Research seminar: Diffusion, obsolescence and recycling – theorizing the cycle of conceptual development in corporate sustainability

LOURIM Louvain-La-Neuve, Mons

December 13, 2024

9.30 - 11.30 am

Louvain-la-Neuve

Auditoire DOYEN 21

How do promises for sustainable businesses persist and grow despite their apparent and persistent failure in the context of Anthropocene? In this article I draw on Boltanski & Chiapello’s New Spirit of Capitalism and the literature on essentially contested concepts to explore the cycle of conceptual creation, diffusion, obsolescence, and replacement within the corporate sustainability literature. I argue that in order to persist amidst recurrent failure, the field of corporate sustainability needs to be regularly fed by academics and consultants through cycles of conceptual renewal.
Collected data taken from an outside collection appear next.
Computed values

The (110) surface plane of LiTaIrAl (F4̄3m) (t_film = 15.1 Å) was studied in HISS (remark: doubtful: it includes the strain energy of another functional's geometry), where its γ_surf equals 2.8 J m⁻².
The (100) surface of LaRh2SbAs (P4/nmm) (4.4 Å film) was studied in PET-OMat-S (machine-learned potential), where its γ_surf equals 0.8 J m⁻².
Within HSE06, the (100) surface plane of ordered Ba₀.₅Ca₀.₅Te₂ (P4/nbm) (t_film = 3.4 Å) is found to have a γ_surf of 0.4 J m⁻².
The (010) surface plane of ordered Mg₀.₅Cd₀.₅O (Pmmn) (t_film = 4.5 Å) was studied in MS0 (remark: doubtful: it includes the strain energy of another functional's geometry), where its γ_surf equals 0.7 J m⁻².
The (112̄0) surface plane of Ni₃AuInBi (P3m1) (t_film = 6.6 Å) was studied in SevenNet-0 (machine-learned potential), where its γ_surf equals 0.7 J m⁻².
The (001) surface of CsTlTeSe2 (C2/m) (9.0 Å film) was studied in r2SCAN, where its γ_surf equals 0.1 J m⁻².
Within r2SCAN+SOC, the (100) surface plane of Pd₈CuIn₂ (C2/m) (t_film = 13.3 Å) (remark: doubtful: it includes the strain energy of another functional's geometry) is found to have a γ_surf of 1.4 J m⁻².
Within r2SCAN+SOC, the (101) surface of BaRuP (P4/nmm) (11.2 Å film) (remark: doubtful: it includes the strain energy of another functional's geometry) is found to have a γ_surf of 0.9 J m⁻².
The (110) surface plane of ordered ScAs₀.₅Sb₀.₅ (P4/mmm) (t_film = 16.9 Å) was studied in WC (remark: doubtful: it includes the strain energy of another functional's geometry), where its γ_surf equals 0.6 J m⁻².
The (001) surface plane of CoNi₂Se₄ (C2/m) (t_film = 10.6 Å) was studied in HSE06 (remark: doubtful: it includes the strain energy of another functional's geometry), where its γ_surf equals 0.9 J m⁻².
Within HSE06, the (112̄0) surface plane of KSrSb (P6₃/mmc) (t_film = 11.5 Å) (remark: doubtful: it includes the strain energy of another functional's geometry) is found to have a γ_surf of 0.5 J m⁻².
Within HSEsol, the (101) surface plane of ordered Zr₀.₂Ti₀.₈ (I4/m) (t_film = 10.5 Å) (remark: doubtful: it includes the strain energy of another functional's geometry) is found to have a γ_surf of 2.2 J m⁻².
Within HSE12, the (110) surface of LiZrPtGa (F-43m) (4.4 Å film) (remark: doubtful: it includes the strain energy of another functional's geometry) is found to have a γ_surf of 1.7 J m⁻².
The (111) surface plane of AuAg₃In₈ (Pm3̄m) (t_film = 3.8 Å) was studied in r2SCAN, where its γ_surf equals 0.6 J m⁻².
The (100) surface of ScSeS (P21) (3.7 Å film) was studied in MACE-MPA-0 (machine-learned potential) (remark: doubtful: the cell's symmetry or starting geometry may have kept it from a lower structure), where its γ_surf equals 0.4 J m⁻².
Within r2SCAN+D3(BJ), the (010) surface of MgZn6Ga2 (Immm) (7.4 Å film) is found to have a γ_surf of 1.1 J m⁻².
The (100) surface plane of Ca₂CdAsSb (Cmc2₁) (t_film = 6.6 Å) was studied in HSEsol (remark: doubtful: it includes the strain energy of another functional's geometry), where its γ_surf equals 0.9 J m⁻².
The (010) surface plane of cesium ozonide (CsO₃) (P2₁/c) (t_film = 9.0 Å) was studied in MACE-MPA-0 (machine-learned potential), where its γ_surf equals 0.1 J m⁻².
The (010) surface of MgNiSi (Pnma) (11.9 Å film) was studied in r2SCAN+rVV10, where its γ_surf equals 1.7 J m⁻².
The (010) surface plane of ordered In₀.₂₅Al₀.₇₅P (Cm) (t_film = 5.9 Å) was studied in r2SCAN, where its γ_surf equals 0.9 J m⁻².
The (010) surface plane of NpPt (Cmcm) (t_film = 10.3 Å) was studied in rMS-RPBEl (remark: doubtful: it includes the strain energy of another functional's geometry), where its γ_surf equals 1.0 J m⁻².
Within r2SCAN, the (001) surface plane of YAP (yttrium orthoaluminate) (t_film = 5.2 Å) is found to have a γ_surf of 1.6 J m⁻².
The (112̄0) surface plane of Ba₂ZnAl (R3m) (t_film = 6.7 Å) was studied in HSE06 (remark: doubtful: it includes the strain energy of another functional's geometry), where its γ_surf equals 0.5 J m⁻².
Within PBEsol, the (010) surface plane of Rh₅Cu (C2/m) (t_film = 5.6 Å) is found to have a γ_surf of 2.6 J m⁻².
Within HSEsol, the (010) surface plane of double perovskite La₂MnNiO₆ (P2₁/c) (t_film = 10.8 Å) (remark: doubtful: it includes the strain energy of another functional's geometry) is found to have a γ_surf of 1.5 J m⁻².
Within TPSS, the (112̄0) surface plane of Al₂BP₂As (P3m1) (t_film = 5.5 Å) (remark: doubtful: it includes the strain energy of another functional's geometry) is found to have a γ_surf of 0.9 J m⁻².
Within PBEsol, the (101̄0) surface plane of Cu₅In (P6̄2m) (t_film = 7.9 Å) is found to have a γ_surf of 1.7 J m⁻².
Within r2SCAN+SOC, the (101) surface plane of BaAg₄Zn₄ (I4/m) (t_film = 8.1 Å) (remark: doubtful: it includes the strain energy of another functional's geometry) is found to have a γ_surf of 0.8 J m⁻².
Within PBEsol, the (112̄0) surface plane of Ti₄SiC₂Sb (P6̄m2) (t_film = 6.2 Å) is found to have a γ_surf of 2.2 J m⁻².
Within SCAN+rVV10, the (110) surface of InAlAsSb (Pmn21) (7.5 Å film) (remark: doubtful: it includes the strain energy of another functional's geometry) is found to have a γ_surf of 0.6 J m⁻².
Within MS1, the (001) surface of Pb2CdS3 (Cmcm) (11.7 Å film) (remark: doubtful: it includes the strain energy of another functional's geometry) is found to have a γ_surf of 0.1 J m⁻².
Within PBEsol, the (100) surface plane of USbS (P4/nmm) (t_film = 4.0 Å) is found to have a γ_surf of 0.8 J m⁻².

Computed values

amorphous In-Ga-Zn-O (In:Ga:Zn = 2:1:2), O atom (bonded to 3 In and 1 Zn; 2.59 Å from the defect) at interstitial H (charge +1; as a hydroxyl; nearest metals Zn at 2.4 Å, In at 2.5 Å, Ga at 2.5 Å, Ga at 2.5 Å and Zn at 2.6 Å); LAK on r2SCAN geometries (remark: such values missed their lab check; a learned potential made the glass; the sign means little, as η is near 1); quadrupole coupling C_Q of ¹⁷O -1.70 MHz
Hf(NEtMe)4 adsorbed on hydroxylated monoclinic HfO2(-111), with 2.3 terminal OH and 2.3 bridging OH per nm², not dissociated, surface concentration 0.76E14 cm-2; r2SCAN+rVV10; deformation energy of the surface 1.60 eV; deformation energy of the adsorbate 3.64 eV; interaction energy of the deformed adsorbate and surface -7.71 eV; nonlocal dispersion term of the adsorption energy -1.37 eV
a-Si4O5N2, one CH4 molecule, static structure, most stable location in one simulation box, center-to-nearest-atom distance in undisturbed glass: 3.24 Å, shortest contact: H···O 2.46 Å; r2SCAN+rVV10 (remark: a learned potential made the glass); harmonic wavenumber of the guest with the glass held still (7th highest mode) 1320 cm-1; harmonic wavenumber of the guest with the glass held still (8th highest mode) 1310 cm-1; harmonic wavenumber of the guest with the glass held still (9th highest mode) 1300 cm-1; harmonic wavenumber of the guest with the glass held still (10th highest mode) 230 cm-1; harmonic wavenumber of the guest with the glass held still (11th highest mode) 200 cm-1; harmonic wavenumber of the guest with the glass held still (12th highest mode) 160 cm-1
gas-phase dissociative ionization e⁻ + Ni(CO)2(PMe3) → Ni(CO)2 + PMe3⁺ + 2 e⁻; PBE0-D3(BJ)//ωB97X-D3(BJ) (remark: not checked against measurements); thermochemical threshold energy at 0 K 9.18 eV
the aqueous cleavage of the Si-Si bond of Si(SiH3)(OH)2-SiH3 (a cluster model of silicon) by NH3, 3 further explicit waters, etchant at 1 mol/L, associative path; ωB97M-V/SMD//B3LYP-D4 (remark: this method missed its lab check); Gibbs energy barrier at 25 °C (largest rise from the reactants or any minimum reached first) 89.8 kJ/mol; log10 of the Eyring rate per bond in s⁻¹ (25 °C, 1 mol/L of etchant) -2.9; log10 of the second-order Eyring rate constant per bond in L mol⁻¹ s⁻¹ (25 °C, dilute limit) -2.9
Rh(acac)(CO)2/H2 thermal ALD process for Rh on Rh(211), doses: 10 Pa for 2 s then 100 Pa for 10 s, with 5 s purges, acac: acetylacetonate; a mean-field microkinetic model on rev-vdW-DF2 (worse than guessing on published processes) (remark: this model missed its lab check; every site acts as a step edge in the model; the precursor already loosens a ligand as it lands; the model has no sink for the precursor's carbon, so any that stays limits growth; no sign that the precursor is stable; saturation is unsure, as dense layers rebuild the surface; the precursor may go on decomposing, so the real window may end far lower; the film may be impure); highest temperature of the ALD window (scanned from 50 to 400 °C) 400 °C
Ru [P63/mmc], Pt on Ru's site at the prismatic ⟨a⟩ edge dislocation, Burgers vector 1/3⟨11-20⟩, line along [0001], glide plane (1-100), one defect per 8.5 Å of line; GGA-PBEsol; distance from Pt to its nearest atom (in the bulk) 2.66 Å; Löwdin charge of Pt (in the bulk) 0.37 e
the reaction IrCl(CO)3(g) → Ir(s) + 1/2 Cl2(g) + 3 CO(g); optB88-vdW//rev-vdW-DF2 (remark: this method missed its lab check, putting depositions too far uphill); electronic reaction energy 2.81 eV; reaction free energy with each gas at 1 bar (200 °C) 1.06 eV; reaction free energy with each gas at 1 bar (300 °C) 0.72 eV; reaction free energy with each gas at 1 bar (400 °C) 0.40 eV
a rearranged form of amorphous SiO2 with free OH, after adsorbing 0.7 HF per nm², 1.45 nm² cell; r2SCAN+rVV10 (remark: a rebuilt layer, which a real surface needn't reach; from a provisional projection; one patch of a glass that a learned potential made); mean ICOHP of the intact back bonds to O before the modification (surface Si bonded to 1 F of the added atoms) -8.47 eV; mean ICOHP of the intact back bonds to O after the modification (surface Si bonded to 1 F of the added atoms) -8.76 eV
two-atom system of uncharged Al and Tc in free space, lowest unrestricted SCF solution located; scalar-relativistic Hartree-Fock (remark: unlike r2SCAN's); net number of unpaired spins (0.4 Å apart) 2; net number of unpaired spins (0.8 Å apart) 2; net number of unpaired spins (1.3 Å apart) 4; net number of unpaired spins (1.4 Å apart) 4
interstitial molecular O2 in amorphous In-Ga-Zn-O with In:Ga:Zn of 1:3:2; HSE (remark: a learned potential made the glass; not checked against measurements, and a related check on crystals missed); standard deviation over sites beside voids of the transition level (0/-2) 0.26 eV; standard deviation over sites beside voids of the transition level (0/-1) 0.38 eV; standard deviation over sites beside voids of the transition level (-1/-2) 0.29 eV
loss of H⁺ from [Sb(OH)4(H2O)2]⁺ to give [Sb(OH)5(H2O)] in water; LC-ωPBE-D3(BJ)/SMD//B3LYP-D4 with no outer waters and a literature proton hydration energy (remark: the same calculation in ωB97M-V/SMD missed its lab check; the method's mean absolute error on like measurements is 4.1 log units); pKa at 25 °C -4.0
clean W(110), reaction [S]* + HfCpCl3 → Cl* + [S]Hf(C5H5)Cl2* (HfCpCl3 = trichloro(cyclopentadienyl)hafnium) at a full inhibitor layer of butanethiol (bound by BuSH → C4H9* + S* + ½ H2; 2.7 per nm²), 1.48 nm² supercell, gas pressure 10 Pa; transition-state theory on optB88-vdW//r2SCAN+rVV10 (remark: not checked against measurements; an unconfirmed saddle; the product can fall back, so it assumes a further step that takes 1 s; the separated products may be too high; the top may be a constrained point on the way into the layer; with estimated vibrations); log10 of the net rate per site in s⁻¹, ignoring competing reactions (150 °C) -9.7; log10 of the net rate per site in s⁻¹, ignoring competing reactions (250 °C) -10.7; log10 of the net rate per site in s⁻¹, ignoring competing reactions (350 °C) -11.3
In-Ga-O in the amorphous phase (In:Ga at. ratio 1:2), O atom (bonded to 3 In and 1 Ga at 2.00 to 2.23 Å), undefected host, quenched structure no. 2; r2SCAN with semicore states (remark: such values missed their lab check; a learned potential made the glass); quadrupole coupling C_Q of ¹⁷O 1.66 MHz
reactant-side complex (gas-phase silylation, AlCl3 + SiHCl3 → Al(SiCl3)Cl2 + HCl), singlet state; ωB97M-V//ωB97X-D3(BJ) (remark: not checked against measurements); enthalpy at 298 K relative to the separated reactants -36.6 kJ/mol
reaction TiCpCl3* → TiCl3* + (Cp)* on Si-terminated TiSi(210) (axes b < c < a); rev-vdW-DF2 (remark: this method missed its lab check; DFT didn't follow the whole path); activation barrier from the adsorbed reactant 0.77 eV; energy of the transition state relative to the gas-phase reactant -1.31 eV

This cycle, I argue, is essential to achieve collective amnesia and to re-create hope, both of which are necessary to sustain engagement and further develop the field of corporate sustainability in spite of its past, present -and future?- failures. I take various examples by using the literature on CSR, circular economy and regenerative economy literature to sustain this argument. This paper contributes by explaining how mechanisms of inertia are linked with cycles of conceptual renewal, thus casting a new light on conceptual advancement in the field. I also contribute to the debates on capitalism and critique by showing how a ‘metacritique’ such as the ecological critique, while structurally incompatible with the principle of accumulation which stands at the core of capitalism, can still be re-appropriated or neutralized by capitalism through processes of amnesia and conceptual obsolescence.

Keywords:
Conceptual Renewal, Anthropocene, Organizational Inertia, Amnesia

 

Aurélien Acquier bio

Aurélien Acquier is a Full Professor in sustainability at ESCP Business School, Paris Campus. His work explores how sustainability and planetary boundaries impact management research and practice. In particular he explores how sustainability related concepts impact the corporation and the management of complex organizational forms (transnational corporations, network organizations, platform capitalism or sharing economy). He is the author of several articles (published in Journal of Business Ethics, Business & Society, Organization Studies, m@n@gement, Technological Forecasting & Social Change, etc.) and various volumes, chapters and books. At ESCP Business School, he has been Dean for Sustainability Transition between 2018 and 2022, has co-directed the Deloitte ESCP Chair in Circular Economy between 2020 and 2023, and is now the Scientific Director of the ESCP Sustainability Institute.